The Climate Change Act established the Climate Change Commission in 2009, and gave it the task of coordinating climate change-related actions and policies. As part of its mandate, the CCC produced the National Framework Strategy on Climate Change, and the National Climate Change Action Plan. The even more recent establishment of the People’s Survival Fund, meanwhile, provides an avenue for the management of climate financing at the national level.

Calling out the lying liars is always appropriate. July 30:

That there is still widespread ignorance of the causes and consequences of planetary climate change in this day and age is no longer something that can be attributed to chance. The effects of an intensifying greenhouse effect triggered by increased atmospheric carbon dioxide and other greenhouse gas emissions are all around us. It is a sad irony that the Philippines and other island nations are most at risk from these phenomena, despite contributing essentially nothing to the problem.

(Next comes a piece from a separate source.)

[7.569899, 2.867489, 15.786531], [10.315483, -1.512115, 15.531526], [7.966144, 5.697903, 16.408819], [10.252215, 1.212633, 16.412585], [7.86297, -1.94052, 17.174005], [10.003716, 4.020961, 16.760609], [7.915633, 0.811556, 17.953055], [10.070807, -3.477932, 17.595564], [7.861944, 3.66072, 18.537345], [10.201446, -0.838338, 18.395598], [7.937793, -4.0538, 19.319311], [10.242479, 2.016424, 19.108228], [1.18784, 3.66498, 0.487242], [3.467921, 9.776969, 0.295801], [1.193197, 6.562145, 1.178752], [3.618611, 2.092639, 1.050089], [1.104453, 9.366805, 1.944346], [3.510161, 4.92662, 1.624344], [1.308647, 1.640709, 2.662808], [3.431922, 7.731575, 2.372468], [1.154009, 4.50935, 3.16809], [3.395696, 0.038633, 3.112268], [1.050201, 7.248622, 4.043741], [3.812982, 2.837532, 3.755967], [0.909306, -0.41261, 4.651286], [3.132973, 5.712544, 4.45447], [9.215086, 2.61077, 14.074817], [3.19741, -2.689103, 14.44621], [8.821863, 5.310194, 13.42947], [1.932257, 0.826723, 13.703408], [9.504467, -2.407304, 12.804196], [2.108833, 3.778564, 13.096676], [9.09829, 0.411561, 12.139367], [2.165943, 6.507314, 12.106556], [9.144775, 3.339191, 11.362734], [2.361252, -1.226891, 11.774221], [9.125102, 6.097409, 10.523063], [2.153838, 1.675897, 11.010767], [9.242008, -1.653358, 10.118228], [2.243122, 4.463467, 10.159153], [9.148093, 1.249803, 9.37885], [2.144302, 7.362553, 9.418434], [9.231616, 4.03428, 8.532225], [2.260969, -0.384978, 9.013611], [9.024757, 6.938764, 7.763981], [2.244672, 2.380387, 8.168027], [9.22433, -0.79824, 7.428663], [2.287158, 5.29703, 7.396143], [9.279021, 1.930659, 6.458365], [1.885692, 8.126847, 6.741563], [9.45803, 4.881171, 5.842645], [2.569281, 0.3954, 6.120498], [8.184548, 8.397235, 5.112182], [2.168795, 3.077876, 5.449447], [3.624689, 0.009238, 15.094679], [5.86374, 6.111411, 14.872567], [2.961508, 2.839875, 15.788266], [5.667297, -1.560159, 15.522599], [3.432884, 5.683946, 16.296176], [5.576895, 1.197756, 16.436075], [3.281482, -2.003273, 17.178737], [5.489859, 4.062449, 16.861415], [3.28741, 0.744955, 18.000924], [5.615497, -3.691161, 17.634298], [3.434541, 3.460101, 18.611183], [5.56275, -0.920527, 18.428924], [3.483659, -3.996412, 19.395928], [5.660995, 1.955986, 19.133287], [5.835544, 3.701657, 0.439246], [7.93429, 9.756741, 0.390886], [5.851109, 6.614597, 1.17329], [8.199615, 2.084241, 1.029923], [5.701465, 9.368674, 1.963678], [8.137194, 4.943279, 1.598767], [5.948686, 1.617289, 2.668677], [8.079369, 7.754642, 2.397422], [5.811363, 4.485474, 3.140214], [8.037502, 0.020769, 3.123025], [5.684751, 7.235161, 4.039598], [8.439056, 2.836978, 3.73561], [5.538433, -0.405314, 4.665892], [7.773545, 5.703171, 4.441182], [4.593908, 2.646952, 14.108514], [7.862082, -2.691989, 14.475979], [4.201562, 5.323449, 13.379649], [6.546026, 0.816552, 13.715059], [4.868093, -2.404708, 12.793048], [6.748535, 3.76669, 13.060586], [4.46551, 0.415895, 12.135486], [6.812778, 6.509734, 12.115095], [4.498834, 3.322804, 11.369724], [6.998475, -1.22671, 11.779803], [4.491885, 6.102813, 10.517545], [6.796805, 1.676861, 11.00934], [4.605167, -1.650255, 10.112888], [6.873358, 4.460426, 10.158468], [4.511351, 1.252377, 9.381604], [6.781924, 7.362604, 9.424158], [4.594126, 4.031806, 8.528463], [6.898829, -0.386438, 9.014738], [4.386186, 6.936541, 7.754466], [6.886398, 2.382347, 8.164283], [4.583428, -0.799101, 7.42678], [6.923841, 5.299078, 7.394849], [4.641771, 1.932214, 6.468997], [6.51856, 8.126701, 6.745046], [4.828746, 4.880027, 5.832983], [7.203327, 0.394679, 6.127335], [3.544978, 8.412735, 5.084692], [6.801986, 3.07507, 5.442591], [2.084886, 5.273503, 18.098542]]}, "relaxed_by_dft_angstrom": {"symbols": ["Ti", "Ti", "Ti", "Ti", "Ti", "Ti", "Ti", "Ti", "Ti", "Ti", "Ti", "Ti", "Ti", "Ti", "Ti", "Ti", "Ti", "Ti", "Ti", "Ti", "Ti", "Ti", "Ti", "Ti", "Ti", "Ti", "Ti", "Ti", "Ti", "Ti", "Ti", "Ti", "Ti", "Ti", "Ti", "Ti", "Ti", "Ti", "Ti", "Ti", "Ti", "Ti", "Ti", "Ti", "Ti", "Ti", "Ti", "Ti", "Ti", "Ti", "Ti", "Ti", "Ti", "Ti", "Ti", "Ti", "Ti", "Ti", "Ti", "Ti", "Ti", "Ti", "Ti", "Ti", "Ti", "Ti", "Ti", "Ti", "Ti", "Ti", "Ti", "Ti", "Ti", "Ti", "Ti", "Ti", "Ti", "Ti", "Ti", "Ti", "Ti", "Ti", "Ti", "Ti", "Ti", "Ti", "Ti", "Ti", "Ti", "Ti", "Ti", "Ti", "Ti", "Ti", "Ti", "Ti", "Ti", "Ti", "Ti", "Ti", "Ti", "Ti", "Ti", "Ti", "Ti", "Ti", "Ti", "Ti", "Ti", "Ti", "Ti", "Ti", "Cl"], "cell": [[9.2738, 0.0, 0.0], [0.0, 10.582654, 0.0], [2.086605, -4.938572, 19.524311]], "positions": [[8.280276, 0.014838, 15.067375], [10.507143, 6.122423, 14.858555], [7.531473, 2.849167, 15.759493], [10.343447, -1.516791, 15.525683], [7.956403, 5.675769, 16.387963], [10.225723, 1.199627, 16.420592], [7.893615, -1.900168, 17.172017], [9.983097, 4.007784, 16.739808], [7.900461, 0.794996, 17.988298], [10.044292, -3.507641, 17.598238], [7.848882, 3.625463, 18.534723], [10.208719, -0.835201, 18.387927], [7.909823, -4.04063, 19.342687], [10.20936, 2.037288, 19.097954], [1.190016, 3.66927, 0.502647], [3.477122, 9.779277, 0.32435], [1.181308, 6.559122, 1.173136], [3.618663, 2.123237, 1.079701], [1.119849, 9.386761, 1.916143], [3.504934, 4.939055, 1.606876], [1.317013, 1.65782, 2.687832], [3.419805, 7.720982, 2.385111], [1.154478, 4.526523, 3.149222], [3.394404, 0.051644, 3.130846], [1.041249, 7.257926, 4.054304], [3.808525, 2.837551, 3.757071], [0.905028, -0.415921, 4.634354], [3.122538, 5.719201, 4.460157], [9.205987, 2.609331, 14.08705], [3.226393, -2.684061, 14.440135], [8.805029, 5.318577, 13.425025], [1.934672, 0.833267, 13.724357], [9.512709, -2.42662, 12.813829], [2.118035, 3.757548, 13.105505], [9.109174, 0.41328, 12.140817], [2.168173, 6.482767, 12.12195], [9.15736, 3.338326, 11.361732], [2.36667, -1.235114, 11.782779], [9.131089, 6.093409, 10.514472], [2.158273, 1.67111, 11.011143], [9.241662, -1.657003, 10.117402], [2.251093, 4.456706, 10.154256], [9.149206, 1.248924, 9.375664], [2.149431, 7.363452, 9.430146], [9.239425, 4.034645, 8.519743], [2.262051, -0.391474, 9.020754], [9.026667, 6.943899, 7.75801], [2.24539, 2.37568, 8.161798], [9.223919, -0.787163, 7.422355], [2.284769, 5.305, 7.397722], [9.280476, 1.938709, 6.434168], [1.889729, 8.133218, 6.749017], [9.454927, 4.883107, 5.833335], [2.562549, 0.394473, 6.125194], [8.170267, 8.400579, 5.108618], [2.171686, 3.084282, 5.448749], [3.647786, 0.005766, 15.107652], [5.904611, 6.094295, 14.822877], [2.9639, 2.851201, 15.800226], [5.693821, -1.558176, 15.511559], [3.459241, 5.684744, 16.293659], [5.588396, 1.180902, 16.448711], [3.314053, -2.016276, 17.178731], [5.487252, 4.062832, 16.830326], [3.282157, 0.7506, 18.00715], [5.627779, -3.661005, 17.606109], [3.425002, 3.492621, 18.592687], [5.566469, -0.905164, 18.430039], [3.491573, -4.001531, 19.395052], [5.626479, 1.953132, 19.146149], [5.830767, 3.717541, 0.447831], [7.896157, 9.769526, 0.387939], [5.828123, 6.621342, 1.192379], [8.17419, 2.076346, 1.00527], [5.688392, 9.357119, 2.020199], [8.124694, 4.949332, 1.580196], [5.942457, 1.621026, 2.699004], [8.071143, 7.759237, 2.405029], [5.808481, 4.485061, 3.134882], [8.027716, 0.033387, 3.137796], [5.675813, 7.217913, 4.049363], [8.43317, 2.844288, 3.708416], [5.532388, -0.401004, 4.674735], [7.769322, 5.702966, 4.433553], [4.614414, 2.615622, 14.097265], [7.874526, -2.700314, 14.488281], [4.191902, 5.314822, 13.41584], [6.541438, 0.807671, 13.72043], [4.872599, -2.402185, 12.793984], [6.751316, 3.776906, 13.031952], [4.471689, 0.413653, 12.131808], [6.825377, 6.511598, 12.094733], [4.501307, 3.327053, 11.367488], [7.009751, -1.22613, 11.790984], [4.494014, 6.094918, 10.526977], [6.799394, 1.680323, 11.005545], [4.612511, -1.652772, 10.117534], [6.885137, 4.456376, 10.142242], [4.511666, 1.254397, 9.375734], [6.781255, 7.356924, 9.420172], [4.598249, 4.030734, 8.519654], [6.901026, -0.388149, 9.017085], [4.388792, 6.933438, 7.75707], [6.892115, 2.378545, 8.156216], [4.581578, -0.799176, 7.430077], [6.92489, 5.299699, 7.384894], [4.643358, 1.929455, 6.460465], [6.521579, 8.122626, 6.749602], [4.817857, 4.87803, 5.829977], [7.203489, 0.396424, 6.123462], [3.543533, 8.416295, 5.085801], [6.7973, 3.073859, 5.436138], [2.082434, 5.281071, 18.123624]]}}, {"cell": "Σ13(31-40) tilt boundary with one Cl", "site": "interstitial, 8 neighbours at 2.39–2.64 Å and the next at 3.44", "energy_from_the_grain_eV": -0.215, "k_mesh": [4, 3, 2], "energy_eV": -281563.43539785896, "stress_GPa": [[-3.626, -0.1683, -0.1491], [-0.1683, -1.1199, -0.5467], [-0.1491, -0.5467, -1.7766]], "total_site_moment_bohr_magnetons": 0.0, "start_made_by": "relaxation in the learned potential PET-MAD", "start_angstrom": {"symbols": ["Ti", "Ti", "Ti", "Ti", "Ti", "Ti", "Ti", "Ti", "Ti", "Ti", "Ti", "Ti", "Ti", "Ti", "Ti", "Ti", "Ti", "Ti", "Ti", "Ti", "Ti", "Ti", "Ti", "Ti", "Ti", "Ti", "Ti", "Ti", "Ti", "Ti", "Ti", "Ti", "Ti", "Ti", "Ti", "Ti", "Ti", "Ti", "Ti", "Ti", "Ti", "Ti", "Ti", "Ti", "Ti", "Ti", "Ti", "Ti", "Ti", "Ti", "Ti", "Ti", "Ti", "Ti", "Ti", "Ti", "Ti", "Ti", "Ti", "Ti", "Ti", "Ti", "Ti", "Ti", "Ti", "Ti", "Ti", "Ti", "Ti", "Ti", "Ti", "Ti", "Ti", "Ti", "Ti", "Ti", "Ti", "Ti", "Ti", "Ti", "Ti", "Ti", "Ti", "Ti", "Ti", "Ti", "Ti", "Ti", "Ti", "Ti", "Ti", "Ti", "Ti", "Ti", "Ti", "Ti", "Ti", "Ti", "Ti", "Ti", "Ti", "Ti", "Ti", "Ti", "Ti", "Ti", "Ti", "Ti", "Ti", "Ti", "Ti", "Ti", "Cl"], "cell": [[9.2738, 0.0, 0.0], [0.0, 10.582654, 0.0], [2.086605, -4.938572, 19.524311]], "positions": [[8.277978, -0.032894, 15.130412], [10.495317, 6.086947, 14.886483], [7.606689, 2.820784, 15.811141], [10.355679, -1.564468, 15.544693], [7.992491, 5.618178, 16.396983], [10.230207, 1.177546, 16.431386], [7.945831, -2.096453, 17.167862], [10.104922, 4.039311, 16.871447], [7.910159, 0.690396, 17.968702], [10.292092, -3.713901, 17.59939], [7.835099, 3.526798, 18.508248], [10.212637, -0.924416, 18.411963], [7.944666, -4.148191, 19.145948], [10.219895, 1.940096, 19.105022], [1.173117, 3.623045, 0.467471], [3.456833, 9.730109, 0.17967], [1.179452, 6.46697, 1.165237], [3.479042, 1.941581, 0.899085], [1.097826, 9.296952, 1.807102], [3.506308, 4.820259, 1.613877], [1.218777, 1.601595, 2.677792], [3.450305, 7.662699, 2.306033], [1.138355, 4.45093, 3.189708], [3.306089, -0.134138, 2.985004], [1.099627, 7.331719,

For some decades there has been active collusion between multinational fossil-fuel corporations and the majority of the world’s print and broadcast news outlets. The American journalist A.J. Liebling’s quip, “Freedom of the press is only guaranteed to those who own one,” tells almost the whole story. Equipped with unimaginable sums of money and the respectful attention of the world’s leaders, these corporate miscreants have corrupted and diluted public discussion of an environmental crisis from the worst possible motivation: to protect their already grotesquely large profits. It’s their greed versus humanity’s need.